The Backstory: CLES-FACIL Rocket Club at INSA Lyon
I developed this system for CLES-FACIL, the rocket club at INSA Lyon, where I am an active member. Our club's primary mission is to design, build, and launch experimental rockets. One of the key challenges we face is collecting real-time data during the flight to monitor the performance and structural integrity of the rocket. We rely on strain gauges to measure forces on various parts of the rocket, but we needed a custom, compact solution that would allow us to capture that data while meeting the strict size and power constraints of our rockets.
We are working on a rocket that is only 100mm in diameter, which places very tight limits on how much equipment we can fit inside. Therefore, this data acquisition system needed to be as small and efficient as possible while still providing high-precision measurements.
The Challenge
The rocket's small size meant that every component had to be carefully selected for compactness, weight, and power efficiency. We needed a system that could monitor multiple strain gauges simultaneously, while providing high-quality measurements, and not taking up too much space or adding too much weight to the rocket.
Key Features of the System
- 8 Channel Measurement: The system is capable of monitoring up to 8 strain gauges (or other resistance-based sensors), making it ideal for multi-point force measurement.
- Texas Instruments 24-Bit ADC: The heart of the system is ADS131M08 an 8-channel, 24-bit ADC with adjustable gain (1 to 128) and a sampling rate of up to 32 kSPS. This gives us the precision needed to capture small changes in resistance from strain gauges.
- Excitation Voltage: It provides up to 9V shared excitation voltage for all channels (250mA), which can be adjusted by soldering resistors onto the PCB. Future revisions are planned to support 10V excitation by using a higher voltage non-USB power supply.
- USB Power and Communication: The system is powered via USB, and data is transmitted through the same connection for simplicity and ease of use. In the future, RS-485 support will allow multiple boards to communicate with each other for more complex setups.

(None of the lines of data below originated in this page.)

Al 3.948 14.209 20.585
Al -0.001 18.537 20.614
O -0.765 4.212 20.74
Al -2.77 12.269 20.717
Al 8.232 12.275 20.716
O -7.283 10.624 20.764
O 3.717 10.623 20.77
O -0.774 15.219 20.754
Al 2.672 6.303 21.019
Al 2.676 17.301 21.021
O -3.208 14.026 21.051
O 7.803 14.035 21.053
Al -5.309 6.07 21.175
Al 5.69 6.075 21.179
O -3.758 6.941 21.171
O -3.757 17.945 21.183
O 2.955 4.52 21.358
Al -3.778 8.677 21.41
Al 7.223 8.681 21.418
Al -7.063 8.872 21.393
Al 3.936 8.87 21.396
Al -5.76 11.273 21.446
O 2.959 15.518 21.359
Al 5.243 11.27 21.451
O -5.971 13.22 21.603
O 5.033 13.218 21.607
O -5.363 9.354 21.694
O 5.637 9.355 21.697
Al -4.658 14.456 21.847
Al 6.348 14.453 21.849
O -6.702 6.943 21.942
O 4.297 6.947 21.945
O 0.425 2.402 22.109
O 0.427 13.403 22.113
O 0.033 8.036 22.307
Al -1.503 10.623 22.322
Al 9.492 10.626 22.326
O 0.043 19.044 22.319
O -2.561 12.01 22.49
O 8.433 12.011 22.492
Al -0.684 3.842 22.558
O -4.644 5.061 22.594
O -2.629 9.293 22.597
O 8.371 9.293 22.605
Al -0.681 14.843 22.567
O -4.645 16.062 22.596
O 1.927 6.343 22.673
O 1.929 17.339 22.675
O -1.611 5.483 22.956
O -1.609 16.49 22.963
Al 2.466 4.543 23.126
O -7.903 8.921 23.059
O 3.096 8.924 23.063
O 0.029 10.935 23.084
Al 2.467 15.54 23.126
O 0.024 21.937 23.087
O -5.945 11.34 23.225
O 5.057 11.337 23.232
Al 1.242 1.534 23.506
O 2.743 2.773 23.454
Al -3.281 5.692 23.525
Al 1.246 12.534 23.511
O -4.45 13.687 23.507
O 6.553 13.688 23.51
O 2.745 13.769 23.453
Al -3.283 16.703 23.521

A periodic cell (Al104O315Zr80, charge -1, net moment 1 μB), relaxed in HSE06:
499
Lattice="11 11 0 -11 11 0 0 0 23.5601" pbc="T T T"
Al 3.271 7.134 0.092
Al 3.274 18.134 0.098
O 0.701 4.509 0.155
Zr 0.014 6.555 0.172
O 0.703 15.507 0.16
Zr 0.016 17.553 0.182
Zr 1.098 9.463 0.399
Zr -6.378 13.228 0.417
Zr 4.625 13.23 0.428
Zr 1.097 20.464 0.395
O -1.396 3.083 0.528
O -3.89 7.264 0.489
O 7.113 7.267 0.486
O -1.396 14.079 0.529
O 3.726 5.408 0.552
O -8.716 11.146 0.583
O 2.288 11.144 0.587
O 3.727 16.41 0.561
Zr -2.879 12.774 0.801
Zr 8.12 12.783 0.809
O -0.913 8.276 1.062
Zr -2.967 8.918 1.067
Zr 8.034 8.92 1.071
Zr -6.527 9.975 1.059
Zr 4.47 9.973 1.058
O -0.916 19.274 1.067
O 1.655 7.556 1.257
O 1.652 18.558 1.272
O -6.633 7.754 1.441
O 4.368 7.753 1.435
O -2.415 10.929 1.392
O 8.577 10.936 1.399
O -3.593 4.995 1.601
O -3.589 15.996 1.597
O 0.856 1.951 1.678
O 0.86 12.949 1.68
O -4.698 9.81 1.757
O 6.298 9.808 1.759
Zr -5.673 5.761 1.905
Zr 5.328 5.757 1.893
O -6.672 12.046 1.982
O 4.323 12.051 1.992
O -6.013 14.638 1.995
O 4.983 14.646 2.004
O -0.784 5.849 2.11
O -0.779 16.847 2.112
Zr -0.001 3.818 2.172
Zr 0.003 14.811 2.174
O 0.735 9.819 2.382
O 0.733 20.819 2.382
O -4.06 12.592 2.53
O 6.933 12.602 2.541
O -7.702 9.844 2.698
O 3.302 9.841 2.704
Zr -8.936 11.579 2.764
Zr 2.073 11.58 2.768
O 1.589 4.316 3.117
Zr -0.371 8.063 3.07
O -2.518 8.945 3.117
O 8.482 8.948 3.118
O 1.59 15.319 3.123
Zr -0.364 19.063 3.07
Zr 2.982 7.902 3.264
Zr 2.979 18.909 3.264
Zr -2.728 5.341 3.404
O 3.924 6.099 3.369
O -4.358 6.698 3.375
O 6.644 6.695 3.37
Zr 7.4 10.793 3.449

- Low-Noise Power Supply: For the power supply, I used the LM27762 Low-Noise Positive and Negative Output Integrated Charge Pump Plus LDO. This setup provides a bipolar power supply to get the nominal voltage output from the Wheatstone bridge around ground level, which is essential for ensuring that the output falls within the input range of the ADC.
Compactness: A Critical Design Goal
The current PCB design is 65mm x 45mm, but the aim is to shrink the system even further in future revisions to fit into the tight constraints of the rocket. By using careful component selection, efficient layout techniques, and a focus on simplicity, this system manages to pack a lot of functionality into a small package.

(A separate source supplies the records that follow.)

Relaxed structures from a DFT study of Cl on O's site in Ga2O3 (R-3c)

They can include metastable forms and reference structures, such as a clean host or a free molecule. Learned potentials proposed many of the starting structures, and made any amorphous part.

A periodic cell (ClGa32O47, charge +1), relaxed in r2SCAN:
80
Lattice="-4.9855 -8.6352 0 -9.971 0 0 -4.9855 -2.8784 -8.9624" pbc="T T T"
Ga -14.921 -8.605 -8.685
Ga -9.977 -8.618 -8.675
Ga -12.465 -4.292 -8.655
Ga -7.513 -4.316 -8.705
O -8.981 -10.051 -7.87
O -16.686 -8.638 -7.933
O -9.221 -7.047 -7.851
O -11.668 -2.691 -7.888
O -6.796 -2.736 -7.875
O -13.982 -10.051 -7.848
O -11.705 -8.76 -7.839
O -14.194 -7.037 -7.831
O -11.496 -5.735 -7.822
O -6.49 -5.699 -7.845
O -14.213 -4.408 -7.84
O -9.224 -4.443 -7.844
Ga -5.1 -2.834 -7.146
Ga -12.46 -7.194 -7.013
Ga -7.481 -7.092 -7.027
Ga -9.95 -2.878 -7.024
Ga -17.276 -9.826 -6.61
Ga -12.486 -10.06 -6.425
Ga -9.971 -5.774 -6.436
Ga -14.938 -5.732 -6.41
O -15.673 -10.175 -5.637
O -10.731 -10.232 -5.617
O -13.224 -8.513 -5.596
O -8.223 -8.476 -5.636
O -15.933 -7.184 -5.612
O -10.948 -7.212 -5.592
O -13.206 -5.922 -5.57
O -8.235 -5.885 -5.61
O -10.689 -4.226 -5.567
O -5.745 -4.166 -5.588
Cl -13.287 -2.88 -5.603
O -8.459 -2.879 -5.603
Ga -9.955 -8.663 -4.796
Ga -14.958 -8.623 -4.77
Ga -7.499 -4.334 -4.785
Ga -12.293 -4.567 -4.597
Ga -12.469 -7.301 -4.176
Ga -7.474 -7.201 -4.191
Ga -9.949 -2.882 -4.179
Ga -5.1 -2.923 -4.057
O -11.476 -8.694 -3.36
O -6.509 -8.658 -3.383
O -9.207 -7.354 -3.376
O -14.207 -7.344 -3.354
O -6.72 -5.63 -3.367
O -8.996 -4.344 -3.36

Design Process and Tools Used
The PCB was designed using Altium Designer. The project uses only components from trusted and established manufacturers to ensure high quality and reliability, which is critical for flight applications. The system also uses a mix of through-hole and SMD components, making it both easy to assemble and cost-effective.
First PCB Assembly
For the initial build, I decided to use the SMD stencil reflow method to solder the components onto the PCB. This process worked well overall, but I encountered a couple of challenges along the way:
I accidentally ordered the wrong LDO (Low Dropout Regulator) for the power supply, so I had to hack another LDO onto the board to get it working. While not ideal, it was a good learning experience.
I also found out that the Raspberry Pi Pico 2 and the original Raspberry Pi Pico are not exactly pin compatible. When I designed the PCB, I was working under the assumption that both models were pin-compatible. However, after soldering a Pi Pico 2 onto the board, I realized that GPOUT1 is not available on pin 13 of the Pi Pico 2, which caused an issue. This was an unexpected surprise, and I’ll need to adjust for that in future revisions.
Images of the Soldered PCB:
What's Next?
Smaller Form Factor: We plan to make future revisions even smaller to ensure the system fits within the rocket's constraints.
Excitation Voltage Control: Future versions will feature a DAC for more precise control over the excitation voltage.
Networking Multiple Boards: We're looking at adding RS-485 for networking multiple boards together, which would allow us to monitor more channels and share data between several units.
The Strain Gauge Setup
The project uses strain gauges arranged in a Wheatstone bridge configuration, a classic setup for measuring small changes in resistance. The goal is to capture the forces acting on the rocket during flight to gather critical performance data.
Power Supply Design
To ensure accurate and stable measurements, I used a bipolar power supply. This was necessary to get the Wheatstone bridge’s nominal voltage output around ground level, which is within the input range of the 24-bit ADC. The LM27762 charge pump was chosen because of its low-noise characteristics, ensuring that the system’s performance is not affected by power supply noise.
Software
The software is very much in the works at the moment. I'm currently focusing on getting the basic functionality up and running, including sensor readings and initial data transmission via USB. Once the basic functionality is stable, I'll be moving on to adding more advanced features such as RS-485 communication for networking multiple boards and data compression for efficiency.
Future Revisions
- 10V Excitation: Planned support using a higher voltage non-USB power supply.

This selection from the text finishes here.